City of Tshwane mayor Dr Nasiphi Moya
By Dr Nasiphi Moya
Executive Mayor of Tshwane
The City of Tshwane notes the robust debate in Council and in the public domain regarding the 2024/25 Annual Report and the Auditor-General outcome.
Such debate is part of a healthy democratic process, but it must remain grounded in facts and an honest reading of the City’s trajectory.
The Annual Report does not claim perfection.
It presents a transparent and audited
account of a municipality that is stabilising after a prolonged period of institutional strain.
The City received a qualified audit outcome with 2 qualification areas, an
improvement from 6 in the previous financial year and 13 the year before that.
This reduction reflects measurable progress in financial controls, governance processes and oversight discipline.
Equally important is that this governance progress is not happening in isolation from service delivery.
Over the period under review, residents experienced tangible improvements:
•2 282 new water connections and 2 297 serviced stands connected to water services.
•Nearly 9.9 km of water pipelines replaced or upgraded and over 28 000 water meters replaced.
•Water leak response times improved from 14 days to 9 days.
•499 households connected to mains electricity, with major substation
upgrades completed in Soshanguve and Wapadrand.
•99.99% of formal areas receiving weekly waste collection, alongside the
clearing of hundreds of illegal dumping sites.
These outcomes show that strengthening governance and internal controls is
enabling service delivery.
The City has also moved decisively to restore accountability.
During the year, 146 investigations into unauthorised and irregular expenditure were completed, backlogs were reduced, and recovery recommendations amounting to approximately R3.2 billion were submitted to Council.
This reflects a clear shift toward consequence management as a principle of governance.
Financial indicators further confirm stabilisation.

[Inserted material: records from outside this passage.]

Crystal & Space group & System & Method & Remark & Result \\
\hline
La₂NiPd₃As₄ & C222, no. 21 & - & MS-PBEl & - & N(E) within ~0.4 eV of EF 0.394 states/eV per atom \\
In4Sb3Se & I-42m & - & DFT-r2SCAN & - & N(E) within ~0.4 eV of EF 0.288 states/eV per atom \\
Al₆N₂P₂SbAs & P1, no. 1 & - & r²SCAN+SOC & - & N(E) within ~0.4 eV of EF 0.048 states/eV per atom \\
Ti₂Nb₄NiRu₅ & I4/mmm, no. 139 & - & BEEF-vdW & - & N(E) within ~0.4 eV of EF 0.886 states/eV per atom \\
LaScN₂ & Cmmm, no. 65 & lattice fixed to that of YScN₂ & MS0 & - & N(E) within ~0.4 eV of EF 0.125 states/eV per atom \\
NbTe2 & P63/mmc & - & SCAN+rVV10 & - & N(E) within ~0.4 eV of EF 0.628 states/eV per atom \\
Rh4IrPtCu6 & Cm & - & optB88-vdW & - & N(E) within ~0.4 eV of EF 1.105 states/eV per atom \\
MgMn2O3 & Immm & - & vdW-DF-cx & not the ground state & N(E) within ~0.4 eV of EF 0.277 states/eV per atom; degree of spin polarisation around EF 23.20 %; highest spin magnetic moment among all atomic sites 4.348 μB \\
NiPt₅Cu₄Ga₂ & C2/m, no. 12 & at 12 GPa & DFT (LDA) & - & N(E) within ~0.4 eV of EF 0.418 states/eV per atom \\
Sn₃Ge₂CPb₂ & R3m, no. 160 & - & SCAN+rVV10 & - & N(E) within ~0.4 eV of EF 0.240 states/eV per atom \\
Sr2SnGe2 & P2/m & - & vdW-DF3-opt2 & - & N(E) within ~0.4 eV of EF 0.393 states/eV per atom \\
Ta₂HfSnSe₈ & C2/m, no. 12 & - & DFT-r2SCAN & - & N(E) within ~0.4 eV of EF 0.315 states/eV per atom \\
ScV3O4Cl4 & Fmm2 & - & DFT (LDA) & - & N(E) within ~0.4 eV of EF 0.622 states/eV per atom; degree of spin polarisation around EF 99.98 %; highest spin magnetic moment among all atomic sites 2.117 μB \\
Ti₃SiN₂ & P6₃/mmc, no. 194 & lattice fixed to that of Ti₃GeN₂ & MS-PBEl & - & N(E) within ~0.4 eV of EF 0.399 states/eV per atom \\
ZrV₃Ru₄ & Im3̄m, no. 229 & - & DFT-PBEsol & - & N(E) within ~0.4 eV of EF 1.403 states/eV per atom; degree of spin polarisation around EF 23.42 %; Voigt–Reuss–Hill shear modulus 87.65 GPa; E_VRH 234.3 GPa; highest zone-center phonon frequency of the computed cell 288.1 cm-1; highest spin magnetic moment among all atomic sites 0.495 μB \\
Zr5TiN6 & P-3m1 & - & DFT-HSE06 & - & N(E) within ~0.4 eV of EF 0.300 states/eV per atom \\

formula & symmetry & case & theory & remark & result & experiment \\
\hline
TiSiC2 & P63mc & -3% biaxial strain in the (0001) plane & PBEsol & - & average volume per atom 11.2 A^3/atom & - \\
monoclinic MoO$_{6}$W & P2$_{1}$/m, #11 & -1% (001) biaxial strain & rev-vdW-DF2 & - & average volume per atom 12.7 A^3/atom & - \\
SiTe2 & - & sheet & PBE & doubtful & workfunction 4.83 eV & - \\
InNa2AgO2 & I4mm & - & PBE+D3 & - & calculated direct band gap 1.251 eV & - \\
cubic O$_{2}$Zr & Fm-3m, #225 & 10 GPa & GW (G₀W₀@LDA) & - & calculated bandgap 5.06 eV & O2Zr (cubic fluorite, Fm-3m) at ambient pressure: band gap 5.8 eV (indirect) \\
BiGe$_{2}$Sb$_{3}$Te$_{8}$ & - & two-dimensional structure, biaxially strained in plane by +0.75% & r²SCAN & doubtful & conduction band minimum below the vacuum level 4.27 eV & - \\
tetragonal LaNaO$_{6}$Sn$_{2}$ & I-42m, #121 & - & PBE & doubtful: it includes the strain energy of another functional's geometry & enthalpy of formation -2.05 eV atom⁻¹ & - \\
cubic Al$_{3}$GaSb$_{4}$ & P-43m, #215 & +1% (001) biaxial strain & PBE & - & total energy per atom referenced to zero strain 1.494 meV atom⁻¹; direction-averaged in-plane stress σ$_{ip}$ (positive for tension) 0.775 GPa & - \\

Net assets increased by
approximately R2.3 billion, liquidity improved, and progress was made in stabilising the City’s electricity account, reducing financial risk associated with bulk supply.
Employee related costs were contained within budget, while expenditure controls were strengthened without undermining core services.
Challenges remain, particularly in revenue collection within a difficult economic environment and in resolving the remaining technical audit matters.
However, focused remediation plans are in place and oversight mechanisms have been strengthened to ensure sustained progress.
The correct characterisation of the 2024/25 Annual Report is not one of a City in crisis, but of a City in recovery, rebuilding financial discipline, restoring governance credibility and steadily improving services to residents.
Tshwane is not yet where it must ultimately be, but it is no longer standing still.
The direction is clear and the momentum is real.